Sitting alongside the Central Library, the Tiled Hall was one of the splendours of Victorian Leeds. Dubbed the 'Municipal Palace', its grand architecture is a testament to Victorian civic pride
The Municipal Buildings were opened on 17th April 1884 by the Mayor Alderman Edwin Woodhouse. This followed a competition to design the new buildings won by George Corson.
The building was divided into the ‘business’ side which fronted onto Calverley Street and the ‘popular’ side which fronted onto Centenary Street now the Headrow. The popular side was occupied by the Free Public Library and took up less than a third of the whole building.
This consisted of a reading room, lending library and reference library. The reading room was sited in the Tiled Hall at the front of the building. The Yorkshireman described the reading room on opening as ‘a magnificent place. The floor is the finest parquetry in oak, walnut and ebony..’ The roof was so magnificent it was feared that ‘people will be continually gazing up at it, instead of quietly reading the magazines and newspapers.’

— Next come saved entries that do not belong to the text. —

Within ML-r²SCAN+rVV10, CaF3In (110) (Cm, no. 8) is found to have a surface energy of 0.40 J/m².
Within ML-r2SCAN, the (20-1) surface of Ag2MnIn2Se5 (C2) is found to have a surface energy of 0.39 J/m².
Co3ZnZr8 (011) (C222, no. 21) was studied in ML-r2SCAN, where its surface energy equals 1.78 J/m².
Within ML-r2SCAN, CrGa2Ni2 (100) (Pm, no. 6) is found to have a surface energy of 1.51 J/m².
CoMnO2 (110) (Pna21, no. 33) was studied in ML-r²SCAN+rVV10, where its surface energy equals 1.22 J/m².
Ag9In10Pb5Th3 (113) (Cmcm, no. 63) was studied in ML-r2SCAN, where its surface energy equals 0.72 J/m².
The (011) surface of RbTlBr4 (P212121) was studied in ML-r²SCAN+rVV10, where its surface energy equals 0.17 J/m².
Within ML-r2SCAN, Al3O6Sc (11-20) (R3, no. 146) is found to have a surface energy of 1.89 J/m².
HfSrTe2 (10-11) (P63/mmc, no. 194) was studied in ML-r²SCAN+rVV10, where its surface energy equals 0.66 J/m².
The (10-1) surface of Cs6InAs3 (P21/m) was studied in ML-r2SCAN, where its surface energy equals 0.20 J/m².
Within ML-r2SCAN, Ca2Si3Zn5 (104) (P4mm, no. 99) is found to have a surface energy of 0.97 J/m².
Fe2Ni3Zn (111) (Cmmm, no. 65) was studied in ML-r2SCAN, where its surface energy equals 2.28 J/m².
Within ML-r²SCAN+rVV10, Br48InSb15 (021) (Cm, no. 8) is found to have a surface energy of 0.16 J/m².
Within ML-r2SCAN, BaInMgSr (111) (F-43m, no. 216) is found to have a surface energy of 0.53 J/m².
The (110) surface of In4GeSb2Se (I-42m) was studied in ML-r2SCAN, where its surface energy equals 0.44 J/m².
Fe3TcV4 (12-38) (R-3m, no. 166) was studied in ML-r2SCAN, where its surface energy equals 2.83 J/m².
Cu3HfMg4Pt8 (10-1) (C2, no. 5) was studied in ML-r2SCAN, where its surface energy equals 1.73 J/m².
Within ML-r2SCAN, AgPbS (110) (P213, no. 198) is found to have a surface energy of 0.35 J/m².
Ba3Cu (110) (P4/mmm, no. 123) was studied in ML-r2SCAN, where its surface energy equals 0.33 J/m².
ordered Hg0.2Zn0.8Te (10-10) (P3m1, no. 156) was studied in ML-r²SCAN+rVV10, where its surface energy equals 0.36 J/m².
Within ML-r2SCAN, the (011) surface of LiCrSnS4 (Imma) is found to have a surface energy of 0.58 J/m².
The (104) surface of Mo2BeAs (Amm2) was studied in ML-r2SCAN, where its surface energy equals 1.68 J/m².
Au3Cu (110) (I4/mmm, no. 139) was studied in ML-r²SCAN+rVV10, where its surface energy equals 1.44 J/m².
N5Sc5Zr (010) (C2/m, no. 12) was studied in ML-r²SCAN+rVV10, where its surface energy equals 1.56 J/m².
The (021) surface of Mn2SnTe4 (Pnma) was studied in ML-r²SCAN+rVV10, where its surface energy equals 0.46 J/m².
Within ML-r2SCAN, the (121) surface of SrMn2O4 (I41/a) is found to have a surface energy of 1.03 J/m².
LaPa3Zn4 (001) (P4/mmm, no. 123) was studied in ML-r2SCAN, where its surface energy equals 1.31 J/m².
Within ML-r2SCAN, Ge6La5Pd6 (211) (Im-3m, no. 229) is found to have a surface energy of 1.08 J/m².
Within ML-r2SCAN, AgGeTi (11-21) (P-62m, no. 189) is found to have a surface energy of 1.18 J/m².
The (11-20) surface of InYS3 (P61) was studied in ML-r²SCAN+rVV10, where its surface energy equals 0.67 J/m².
Within ML-r2SCAN, Cu2Ga3Sr3 (010) (Cmcm, no. 63) is found to have a surface energy of 0.46 J/m².
O6Pt2Ti (201) (C2/m, no. 12) was studied in ML-r²SCAN+U, where its surface energy equals 1.11 J/m².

Machine-learning estimates for real and hypothetical materials (not calculations):

La₅₂N₄₈ glass (mass density 2.488 g cm⁻³) was studied in ML-r2SCAN (remark: a learned potential made the glass), where its static relative permittivity equals 20.5.
63SiO₂-16B₂O₃-7.4Al₂O₃-13.6GeO₂ glass (mol%) was studied in ML-r2SCAN (remark: a learned potential made the glass), where its static relative permittivity equals 4.14.
70.3SiO₂-21.2Al₂O₃-8.5MgO glass (mol%) was studied in ML-r2SCAN (remark: a learned potential made the glass), where its static relative permittivity equals 5.37.
Sr₀.₆₆W₀.₃₄O₁.₂₂₂N₀.₃₀₅ glass was studied in ML-r2SCAN (remark: a learned potential made the glass), where its static relative permittivity equals 11.6.
Within ML-r2SCAN, 24.1Al₂O₃-40SiO₂-13.8B₂O₃-22.1HfO₂ glass (mol%) (remark: a learned potential made the glass) is found to have a static relative permittivity of 6.91.
Within ML-r2SCAN, amorphous Si47H53 at 1.778 g/cm³ (remark: a learned potential made the glass) is found to have a static relative permittivity of 8.1.
Within ML-r2SCAN, Al₀.₅Mg₀.₂₅Zr₀.₁₆Si₀.₀₉O₁.₃₉N₀.₀₇₃ glass (remark: a learned potential made the glass) is found to have a static relative permittivity of 10.7.
39In₂O₃-23.6Ga₂O₃-22.8ZnO-14.6HfO₂ glass (mol%) was studied in ML-r2SCAN (remark: a learned potential made the glass), where its static relative permittivity equals 15.1.
Within ML-r2SCAN, 40.7La₂O₃-36.3Al₂O₃-23TiO₂ glass (mol%) (remark: a learned potential made the glass) is found to have a static relative permittivity of 17.9.
86.9Ta₂O₅-13.1HfO₂ glass (mol%) was studied in ML-r2SCAN (remark: a learned potential made the glass), where its static relative permittivity equals 19.1.
75ZrO₂-25SrO glass (mol%) was studied in ML-r2SCAN (remark: a learned potential made the glass), where its static relative permittivity equals 20.1.
79Nb₂O₅-21Al₂O₃ glass (mol%) was studied in ML-r2SCAN (remark: a learned potential made the glass), where its static relative permittivity equals 18.5.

| Formula | Space group | Case | Theory | Remark | Result |
|---|---|---|---|---|---|
| monoclinic PtSn3O5 | P2_1/c, no. 14 | - | ML-r2SCAN | - | resistivity at 300 K 30 μΩ cm |
| tetragonal MgBeTe2 | I-42d, no. 122 | tellurium vacancy defect | ML-DD-RSH-CAM | further charges may be stable | transition level above valence band (0/-1) 2.7 eV |
| triclinic SrTi2O5 | P-1, no. 2 | titanium interstitial | ML-r²SCAN with HSE06 band edges | further charges may be stable | transition level above valence band (0/-1) 4.2 eV |
| amorphous Fe43Mg32Ta25 oxide | - | - | ML-r²SCAN+rVV10 | a learned potential made the glass | density 5.8 g/cm³ |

Task: estimate the ML-HSE06 + spin-orbit coupling result for Al0.1875Ga0.8125Sb/InP0.8125Sb0.1875 on GaAs(001) (remark: this method failed a lab check).
Answer: electron barrier from the first layer into the second -0.36 eV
{"compound": "VNb₅Ir₄", "space_group": "P4/mmm", "method": "ML-DFT-r2SCAN", "Im ε_inter at ħω = 3 eV": 23.2}
{"compound": "Ta₂MoAu", "space_group": "P4/mmm", "method": "ML-DFT-r2SCAN", "Im ε_inter at ħω = 3 eV": 21.1}
{"compound": "Hf₂Ni₃", "space_group": "Fdd2", "method": "ML-DFT-r2SCAN", "Im ε_inter at ħω = 3 eV": 15.9}
{"compound": "TiNbS3", "space_group": "P21/m", "method": "ML-DFT-r2SCAN", "Im ε_inter at ħω = 3 eV": 8.6}
{"compound": "Ti₅CuAs₃", "space_group": "P6₃/mcm", "method": "ML-DFT-r2SCAN", "Im ε_inter at ħω = 3 eV": 12.4}
{"compound": "Ba5Pd2Au", "space_group": "I4/mcm", "method": "ML-DFT-r2SCAN", "Im ε_inter at ħω = 3 eV": 6.29}
{"compound": "Pt₈Al₂Zn", "space_group": "C2/m", "method": "ML-DFT-r2SCAN", "Im ε_inter at ħω = 3 eV": 12.9}
{"compound": "CrNi₆Co", "space_group": "P6̄m2", "method": "ML-DFT-r2SCAN", "Im ε_inter at ħω = 3 eV": 14.5}
{"compound": "Ba₃Nb₂O₅S₂", "space_group": "I4/mmm", "method": "ML-DFT-r2SCAN", "Im ε_inter at ħω = 3 eV": 0.734}
{"compound": "LaInSn₂", "space_group": "Cmcm", "method": "ML-DFT-r2SCAN", "Im ε_inter at ħω = 3 eV": 15.3}
{"compound": "TaFe₄B₂", "space_group": "Ccc2", "method": "ML-DFT-r2SCAN", "Im ε_inter at ħω = 3 eV": 16.3}
{"compound": "Pd₃Cu₂Ag", "space_group": "P4/mmm", "method": "ML-DFT-r2SCAN", "Im ε_inter at ħω = 3 eV": 9.9}
{"compound": "CaTiAs₂", "space_group": "P4/nmm", "method": "ML-DFT-r2SCAN", "Im ε_inter at ħω = 3 eV": 10.0}
{"compound": "BaY5Pd2", "space_group": "Immm", "method": "ML-DFT-r2SCAN", "Im ε_inter at ħω = 3 eV": 6.89}
{"compound": "Ca2ScGa3", "space_group": "Immm", "method": "ML-DFT-r2SCAN", "Im ε_inter at ħω = 3 eV": 10.8}
{"compound": "Ag₆MgSn", "space_group": "P4/mmm", "method": "ML-DFT-r2SCAN", "Im ε_inter at ħω = 3 eV": 6.32}
{"compound": "PtCo₅", "space_group": "I4/mcm", "method": "ML-DFT-r2SCAN", "Im ε_inter at ħω = 3 eV": 15.4}
{"compound": "Al8Sn3Sb9Au4", "space_group": "Imm2", "method": "ML-DFT-r2SCAN", "Im ε_inter at ħω = 3 eV": 18.2}
{"compound": "Y₃Bi₂As", "space_group": "I4/mmm", "method": "ML-r2SCAN+rVV10", "Im ε_inter at ħω = 3 eV": 12.1}
{"compound": "Ti2NiRh5", "space_group": "Pbam", "method": "ML-DFT-r2SCAN", "Im ε_inter at ħω = 3 eV": 29.9}
{"compound": "MoSi₆₂Sb", "space_group": "R3m", "method": "ML-DFT-r2SCAN", "Im ε_inter at ħω = 3 eV": 13.7}
{"compound": "YPtZn11", "space_group": "C2/m", "method": "ML-DFT-r2SCAN", "Im ε_inter at ħω = 3 eV": 16.0}
{"compound": "NiTaMoAl", "space_group": "F4̄3m", "method": "ML-DFT-r2SCAN", "Im ε_inter at ħω = 3 eV": 23.9}
{"compound": "MgAgP", "space_group": "P-6m2", "method": "ML-DFT-r2SCAN", "Im ε_inter at ħω = 3 eV": 17.1}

1. SrSnO₃/LaAlₓSc₁₋ₓO₃ (x = 0.25) heterojunction, strained to Ba₀.₅Pb₀.₅Zr₀.₅Ti₀.₅O₃ (001): an ML model of a dielectric-dependent hybrid with spin–orbit coupling (remark: this method failed a lab check) conduction band step from SrSnO₃ to LaAl₀.₂₅Sc₀.₇₅O₃ 2.65 eV
2. β-AlGaO₃/β-(InₓGa₁₋ₓ)₂O₃ (x = 0.125) heterojunction, strained to β-Al₁.₂₅In₀.₂₅Ga₀.₅O₃ (001): an ML model of a dielectric-dependent hybrid with spin–orbit coupling (remark: this method failed a lab check) conduction band step from β-AlGaO₃ to β-In₀.₂₅Ga₁.₇₅O₃ -1.14 eV
3. CaSnO₃/LaGaₓSc₁₋ₓO₃ (x = 0.75) heterojunction, strained to PbHf₀.₇₅Ti₀.₂₅O₃ (001): an ML model of a dielectric-dependent hybrid with spin–orbit coupling (remark: this method failed a lab check) conduction band step from CaSnO₃ to LaGa₀.₇₅Sc₀.₂₅O₃ 2.31 eV
4. LaGa0.75Sc0.25O3/BiAl0.25Sc0.75O3 on NaNbO3(001): an ML model of a dielectric-dependent hybrid with spin–orbit coupling (remark: this method failed a lab check) conduction band step from LaGa₀.₇₅Sc₀.₂₅O₃ to BiAl₀.₂₅Sc₀.₇₅O₃ -2.09 eV
5. β-(AlₓGa₁₋ₓ)₂O₃ (x = 0.625)/β-Al₁.₂₅In₀.₂₅Ga₀.₅O₃ heterojunction, strained to β-Al₀.₇₅Ga₁.₂₅O₃ (2̄01): an ML model of a dielectric-dependent hybrid with spin–orbit coupling (remark: this method failed a lab check) conduction band step from β-Al₁.₂₅Ga₀.₇₅O₃ to β-Al₁.₂₅In₀.₂₅Ga₀.₅O₃ -0.31 eV
6. β-AlIn0.5Ga0.5O3/β-Al1.5In0.5O3 on β-Ga2O3(001): an ML model of a dielectric-dependent hybrid with spin–orbit coupling (remark: this method failed a lab check) conduction band step from β-AlIn₀.₅Ga₀.₅O₃ to β-Al₁.₅In₀.₅O₃ 0.69 eV
7. NaSbO₃/LaGaₓSc₁₋ₓO₃ (x = 0.5) heterojunction, strained to SrTiO₃ (001): an ML model of a dielectric-dependent hybrid with spin–orbit coupling (remark: this method failed a lab check) conduction band step from NaSbO₃ to LaGa₀.₅Sc₀.₅O₃ 3.95 eV
8. β-Al₁.₂₅In₀.₅Ga₀.₂₅O₃/β-(AlₓGa₁₋ₓ)₂O₃ (x = 0.25) heterojunction, strained to β-Al₁.₅Ga₀.₅O₃ (010): an ML model of a dielectric-dependent hybrid with spin–orbit coupling (remark: this method failed a lab check) conduction band step from β-Al₁.₂₅In₀.₅Ga₀.₂₅O₃ to β-Al₀.₅Ga₁.₅O₃ 0.23 eV
9. β-Al0.75Ga1.25O3/β-Al0.5In0.25Ga1.25O3 on β-Al1.25In0.5Ga0.25O3(−201): an ML model of a dielectric-dependent hybrid with spin–orbit coupling (remark: this method failed a lab check) conduction band step from β-Al₀.₇₅Ga₁.₂₅O₃ to β-Al₀.₅In₀.₂₅Ga₁.₂₅O₃ -0.26 eV
10. β-(AlₓGa₁₋ₓ)₂O₃ (x = 0.375)/β-AlGaO₃ heterojunction, strained to β-Al₀.₂₅Ga₁.₇₅O₃ (010): an ML model of a dielectric-dependent hybrid with spin–orbit coupling (remark: this method failed a lab check) conduction band step from β-Al₀.₇₅Ga₁.₂₅O₃ to β-AlGaO₃ 0.31 eV
11. LaAlO₃/SrSnₓTi₁₋ₓO₃ (x = 0.5) heterojunction, strained to SrTiO₃ (001): an ML model of a dielectric-dependent hybrid with spin–orbit coupling (remark: this method failed a lab check) conduction band step from LaAlO₃ to SrSn₀.₅Ti₀.₅O₃ -0.34 eV
12. β-AlGaO₃/β-(InₓGa₁₋ₓ)₂O₃ (x = 0.125) heterojunction, strained to β-Al₀.₅In₀.₂₅Ga₁.₂₅O₃ (2̄01): an ML model of a dielectric-dependent hybrid with spin–orbit coupling (remark: this method failed a lab check) conduction band step from β-AlGaO₃ to β-In₀.₂₅Ga₁.₇₅O₃ -0.83 eV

The original reading room or Tiled Hall at the front of the building is 80 ft x 40ft. It is divided into a nave and aisles by arches supported by granite pillars. The tiled walls have medallion portraits in relief of Homer, Shakespeare, Milton, Goethe, Burns, Scott, Horace and Macaulay. The vaulted ceiling is covered in mosaic with hexagonal bricks of various colours with golden bosses. These ceiling bosses were part of the Victorian ventilation system.
When the Art Gallery was erected in 1888, the Tiled Hall formerly the Reading room, was then converted to a sculpture gallery and the Reading room was transferred to the Art Gallery and renamed the News Room.
In 1955 the Commercial and Technical Library moved into the Tiled Hall. The library was then able to expand and have both a lending and a reference collection. A gallery for staff use was also created where further book stock was shelved and work space was created for the typists from the cataloguing department. The ceiling and walls of the Tiled Hall were then hidden for nearly fifty years behind a false ceiling, bookcases and panelling.
In 1999 when the Central Library building closed for refurbishment and rewiring, the 1950s panelling and bookcases were removed along with the false ceiling to once more reveal the Tiled Hall and the inevitable damage caused by the work done in the 1950s. The present restoration work has now fully restored the Tiled Hall to its original magnificence and is now home to a shop and stylish café.